According to the report, religious persecution in Afghanistan increased significantly following the Biden Administration’s abrupt decision to withdraw U.S. troops from the country in August 2021.
“The Taliban takeover and U.S. withdrawal from Afghanistan in August led to mass panic, with a violent crackdown on civil society, targeted killings, beatings and detentions, severe restrictions on women’s rights, diminished local media presence, mass exodus, and violent targeted attacks claimed by ISIS-K on Kabul Airport and houses of worship,” the report states.
The USCIRF said ISIS’s crackdown on religions that don’t adhere to its strict interpretation of Islam have resulted in the “near extinction of religious minorities,” especially Hindu, Jewish, and Sikh communities that have fled to other countries fearing persecution, including death, at the hands of the Taliban and ISIS-K. Christians are also among religious groups targeted for persecution.

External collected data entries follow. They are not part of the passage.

DFT results

Q: What does PET-OMAD-S (machine-learned potential) give for Pb3SiS8 (space group R-3m, no. 166)?
A: The lowest zone-center optical phonon frequency (negative if imaginary) is 37.18 1/cm.

Q: What does rev-vdW-DF2 give for CdAl2SnO6 (space group P-3m1) (+0.75% biaxial strain in the (0001) plane)?
A: The lowest zone-center optical phonon frequency (negative if imaginary) is 58.34 1/cm.

Q: What does r2SCAN give for hcp yttrium?
A: The lowest zone-center optical phonon frequency (negative if imaginary) is 86.54 1/cm.

Task: estimate the PBEsol result for TiHfPb2O6 (space group I4mm, no. 107).
Answer: lowest zone-center optical phonon frequency (negative if imaginary) -36.38 1/cm, average high-frequency dielectric constant 6.908, polarization-averaged long-wavelength refractive index 2.628 and optical anisotropy Δn (n_e − n_o) -0.053

Q: What does PET-OMAD-S (machine-learned potential) give for Hf4CN2 (space group Cmme)?
A: The lowest zone-center optical phonon frequency (negative if imaginary) is 65.10 1/cm.

Q: What does PBEsol give for IrCu (space group P-6m2, no. 187)?
A: The lowest zone-center optical phonon frequency (negative if imaginary) is 104.9 1/cm.

Task: estimate the MACE-MPA-0+D3(BJ) (machine-learned potential) result for Ag2ClI (space group P4mm, no. 99).
Answer: lowest zone-center optical phonon frequency (negative if imaginary) -28.10 1/cm

Task: estimate the PET-OMat-S (machine-learned potential) result for WIrO4 (space group Cmmm) (remark: doubtful: it relaxed to a cell whose proportions differ from the given one's by over 8%).
Answer: lowest zone-center optical phonon frequency (negative if imaginary) 136.1 1/cm

Task: estimate the PET-OMat-S (machine-learned potential) result for ScRbO2 (space group R-3m, no. 166).
Answer: lowest zone-center optical phonon frequency (negative if imaginary) 84.83 1/cm

Q: What does PET-OMat-S (machine-learned potential) give for Mg6S5Te (space group P3m1)?
A: The lowest zone-center optical phonon frequency (negative if imaginary) is 32.99 1/cm.

Task: estimate the MACE-MPA-0 (machine-learned potential) result for MoTaN2 (space group P-3m1, no. 164).
Answer: lowest zone-center optical phonon frequency (negative if imaginary) 116.3 1/cm

Task: estimate the LDA result for a 2D slab of MoWTe4.
Answer: lowest zone-center optical phonon frequency (negative if imaginary) 75.00 1/cm

Task: estimate the PET-MAD-S 1.6 (machine-learned potential) result for InScN2 (space group P4/mmm, no. 123) (-1.5% strain along [100], no Poisson relaxation).
Answer: lowest zone-center optical phonon frequency (negative if imaginary) 170.8 1/cm

Task: estimate the SevenNet-l3i5 (machine-learned potential) result for Hg2Zn2S3Se (space group P3m1).
Answer: lowest zone-center optical phonon frequency (negative if imaginary) 24.36 1/cm

Q: What does PET-OMat-S (machine-learned potential) give for In8Ag3Ni (space group C2, no. 5)?
A: The lowest zone-center optical phonon frequency (negative if imaginary) is 26.17 1/cm.

Task: estimate the MACE-MPA-0 (machine-learned potential) result for MgFeCo2 (space group P4/mmm, no. 123).
Answer: lowest zone-center optical phonon frequency (negative if imaginary) 156.0 1/cm

Task: estimate the GFN1-xTB (tight binding) result for a 2D slab of ZrSSe (both in-plane lattice constants changed by +2%).
Answer: lowest zone-center optical phonon frequency (negative if imaginary) 111.7 1/cm

Task: estimate the PBE result for In3AlSb4 (space group P-43m, no. 215) (remark: doubtful).
Answer: lowest zone-center optical phonon frequency (negative if imaginary) 38.35 1/cm

Task: estimate the PET-MAD-S 1.6 (machine-learned potential) result for TaNbW2 (space group Pmmm).
Answer: lowest zone-center optical phonon frequency (negative if imaginary) 126.6 1/cm

Q: What does PBEsol give for HfZrO4 (HZO) (space group Pc, no. 7) (+1% (010) biaxial strain, out-of-plane dimension fixed)?
A: The lowest zone-center optical phonon frequency (negative if imaginary) is 108.3 1/cm, the average high-frequency dielectric constant is 5.108 and the polarization-averaged long-wavelength refractive index is 2.260.

Task: estimate the SevenNet-0+D3(BJ) (machine-learned potential) result for W2SSeTe2 (space group P3m1, no. 156) (under biaxial strain of +3% in the (0001) plane).
Answer: lowest zone-center optical phonon frequency (negative if imaginary) 14.75 1/cm

Task: estimate the PBEsol result for wurtzite cadmium selenide (under biaxial strain of +1.6% in the (0001) plane).
Answer: lowest zone-center optical phonon frequency (negative if imaginary) 33.85 1/cm

Q: What does PET-OMAD-S (machine-learned potential) give for Y2GaP3 (space group P-6m2)?
A: The lowest zone-center optical phonon frequency (negative if imaginary) is 27.99 1/cm.

Q: What does PET-OMAD-S+D3(BJ) (machine-learned potential) give for CdSiP2 (space group I-42d)?
A: The lowest zone-center optical phonon frequency (negative if imaginary) is 58.09 1/cm.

“Practicing Faith in Fear Christians, Ahmadiyya Muslims, Baha’is, and nonbelievers are unable to express their faiths or beliefs openly because they face dire consequences, including death, if discovered by the Taliban or ISIS-K,” the report reads.
USCIRF said Afghans who have converted to Christianity from Islam are considered “apostates,” a crime punishable by death according to the Taliban’s strict interpretation of the Quran.
“Converts, who already faced ostracization and the threat of honor killings by family and village members, are at heightened risk following the Taliban takeover,” USCIRF said.
The organization also cited reports that members of the Taliban continue to conduct door-to-door sweeps searching for Christian converts. One church leader said he received a threatening letter from Taliban militants and that many Christians have turned off their cell phones, through which they can be tracked, and have moved to undisclosed locations, fearing for their lives.
“Despite initial statements from the Taliban that they had reformed some elements of their ideology, Afghans who do not adhere to the Taliban’s harsh and strict interpretation of Sunni Islam and adherents of other faiths or beliefs are at risk of grave danger,” the report said.
USCIRF listed several recommendations it hopes the Biden administration will enact, in light of the findings, including officially labeling Afghanistan under “de facto” Taliban rule as a “country of particular concern,” a designation under the International Religious Freedom Act (IRFA) placed on governments that engage in “systemic, ongoing, and egregious violations of religious freedom.”
The organization is also urging the administration to expand the U.S. Refugee Admissions Program to include “certain Afghan nationals and their family members, explicitly including Afghan religious minorities at extreme risk of religious persecution” and to “incorporate protections for freedom of religion or belief into dialogue between the U.S. government and the Taliban.”
Religious persecution watchdog group Open Doors designated Afghanistan as the most dangerous country in the world for Christians in January.